Okla. AG amends lawsuit attacking health care law
By Tim Talley
Associated Press
OKLAHOMA CITY - Oklahoma Attorney General Scott Pruitt on Wednesday amended a federal lawsuit that challenges the nation's health care overhaul, continuing a legal fight that appeared to be over when the U.S. Supreme Court upheld the law almost three months ago.
Pruitt's 23-page amended petition, filed in U.S. District Court in Muskogee, challenges procedures created to help implement the new law and the effect they will have on Oklahomans. Pruitt's original lawsuit, filed in January 2011 shortly after he took office, challenged the constitutionality of the federal law and its requirement that all Americans purchase private health insurance or pay a penalty.
The amendment was filed on the last day the lawsuit could be amended under an order filed by U.S. District Judge Ronald White, who lifted a stay in the case.
White had halted the case while the Supreme Court decided a separate lawsuit filed earlier by Florida and 25 other states that also challenged the law and its individual mandate. In a 5-4 vote, the nation's highest court upheld the health care law on June 28.
In its ruling, the Supreme Court said Congress lacks the power under the Constitution's commerce clause to put the individual mandate in place. But the court ruled that the government has the power to impose a tax on people without health insurance.

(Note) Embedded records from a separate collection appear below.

Simulation summary

r²SCAN predicts that the Mg₈Sn(010) surface (Cmcm) has a surface energy γ of 0.60 J/m².
r²SCAN predicts that YAu₃Zn₂ (Pnma) has a theoretical energy gap of 0.00 eV.
r²SCAN gives AcTiO₃ (Pm-3m) a maximum local magnetic moment of 0.33 μB, a volume magnetization μ_0M of 0.00 T, a magnitude of the spin polarisation of the Fermi-level density of states of 0.00 % and a ferromagnetic stabilization energy relative to the lowest competing magnetic order of -8 meV per magnetic atom.
r²SCAN gives BiTh₂N₂ (I4/mmm) an E_form of -1.72 eV/atom.
r²SCAN gives the (100) surface of V11Ge8 (Pnma) (remark: on (100), next to V) a kinetic barrier to dissociation of surface-bound H₂ with the r2SCAN meta-GGA of 0.23 eV, a final-state energy for H₂ dissociation onto adjacent sites (r2SCAN) of -1.32 eV and a r2SCAN transition-state energy for H₂ dissociation of -0.28 eV.
r2SCAN+U predicts that GeMoO₄ (C2/m) has a maximum local magnetic moment of 1.03 μB, a volume magnetization μ_0M of 0.00 T and a ferromagnetic stabilization energy relative to the lowest competing magnetic order of -131 meV per magnetic atom.
r2SCAN+U+rVV10 gives GdCrO3 (Pnma) a K_0 of 208 GPa.
HSE06 gives ZnBe₃Te₄ (I-42m) a theoretical minimum direct band gap of 2.72 eV and a theoretical E_g (with SOC) of 2.41 eV.
r2SCAN+rVV10 gives Hf₁₀In₃Sb₃ (Fmm2) a magnetization M of 0.00 μB/atom.
HSE06 gives In₃TaO₇ (P-1) a theoretical minimum direct band gap of 3.23 eV, a density of 7.80 g/cc and a signed distance to the hull of all other phases (positive above) of 106 meV/atom.
r²SCAN predicts that hafnon (HfSiO₄) has an elongation of the crystal's equilibrium form of 1.425, a flatness of the Wulff construction of 1, a Wulff area ratio A_{hkl}/A_total for the dominant form of 53 %, a mean specific surface energy of the Wulff polyhedron of 1.41 J/m², an energy of formation of a 5 nm nanocrystal of -3.324 eV/atom and a degree of sphericity of the equilibrium crystal habit of 0.90.
PBEsol with ACBN0's U's gives Li₄AlSbO₆ (C2) a site-averaged ACBN0 Hubbard correction U for the p manifold of the anion with the highest electronegativity of 9.2 eV.
r2SCAN+rVV10 gives a neutral I vacancy in KAuI4 (P21/c) (I-rich) a formation energy of 0.98 eV.
HSE06 gives Ba₂Sn₃S₈ (Pc) an E_form of -1.01 eV/atom.
r²SCAN gives NdThPd₆ (P4/mmm) an E_form of -0.92 eV/atom.
r²SCAN predicts that ZnBe₂Se₃ (Cc) has a theoretical energy gap of 3.12 eV.
r2SCAN+rVV10 gives AgCu₃In₄Te₈ (P1) a magnetization M of 0.00 μB/atom.
RPBE gives the ErPd₂Si₂(112) surface (I4/mmm) (remark: on (112), next to Er and Pd) a DFT-RPBE energy of side-by-side H₂ dissociation products of 0.29 eV.
r2SCAN+rVV10 gives MgHg₁₂ (Im-3) a density of 13.05 g/cc, an atomization energy per atom of 0.85 eV/atom and an electronic density of states at the Fermi level N(E_F) of 0.33 per eV per atom.
HSE06 predicts that AgZn₂AlTe₄ (I-42m) has a theoretical minimum direct band gap of 2.07 eV.
r²SCAN predicts that Ti₁₆Sn₃RuO₄₀ (P1) has a K_0 of 203 GPa.
HSE06+D3 gives GaAlSb2 (P-4m2) a theoretical minimum direct band gap of 1.36 eV, a theoretical E_g (with SOC) of 0.94 eV, a density of 5.06 g/cc and a signed distance to the hull of all other phases (positive above) of 5 meV/atom.
HSE06 predicts that Rb₂HfSi₃O₉ (P6₃/m) has a theoretical energy gap of 6.75 eV.
r²SCAN gives Hf₃CBi (Cmcm) a density of 13.35 g/cc, a signed distance to the hull of all other phases (positive above) of 0 meV/atom, an atomization energy per atom of 6.38 eV/atom and an electronic density of states at the Fermi level N(E_F) of 0.41 per eV per atom.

Pruitt, a Republican former state senator and frequent critic of federal government policies under Democratic President Barack Obama, said the state's amended petition makes it the only active lawsuit challenging the federal Affordable Care Act that seeks to hold the government accountable in how it implements the law.
"Now that the Supreme Court has deemed the ACA a tax, and therefore constitutional, the federal government must follow the law and proper procedures, and that is not being done," Pruitt said in a statement.
The amended complaint challenges a new Internal Revenue Service rule that will help implement the law and seeks recognition that the Oklahoma Constitution protects citizens from mandated purchases of health care.
It alleges that federal regulations and plans to create online insurance marketplaces do not comply with the Administrative Procedures Act and should be invalidated.
The insurance exchanges are a key component of the health care law and will permit people to shop for health insurance and buy policies. Like many other Republican-controlled states, Oklahoma resisted setting up new online marketplaces. The law allows the U.S. Health and Human Services secretary to establish exchanges in states that choose not to.
"Under the Act, this choice has important consequences for the state's people and the state's economy," the lawsuit states. States that create their own exchange are eligible for government premium tax credits to insurers to subsidize health insurance enrollment, but subsidies for even one employee trigger what the lawsuit says are "costly obligations" on employers, "placing the electing state at a competitive disadvantage for jobs and job growth."
The lawsuit alleges the law is unconstitutional because it gives the government control over state legislative and executive power, exceeds Congress' authority and infringes on state sovereignty.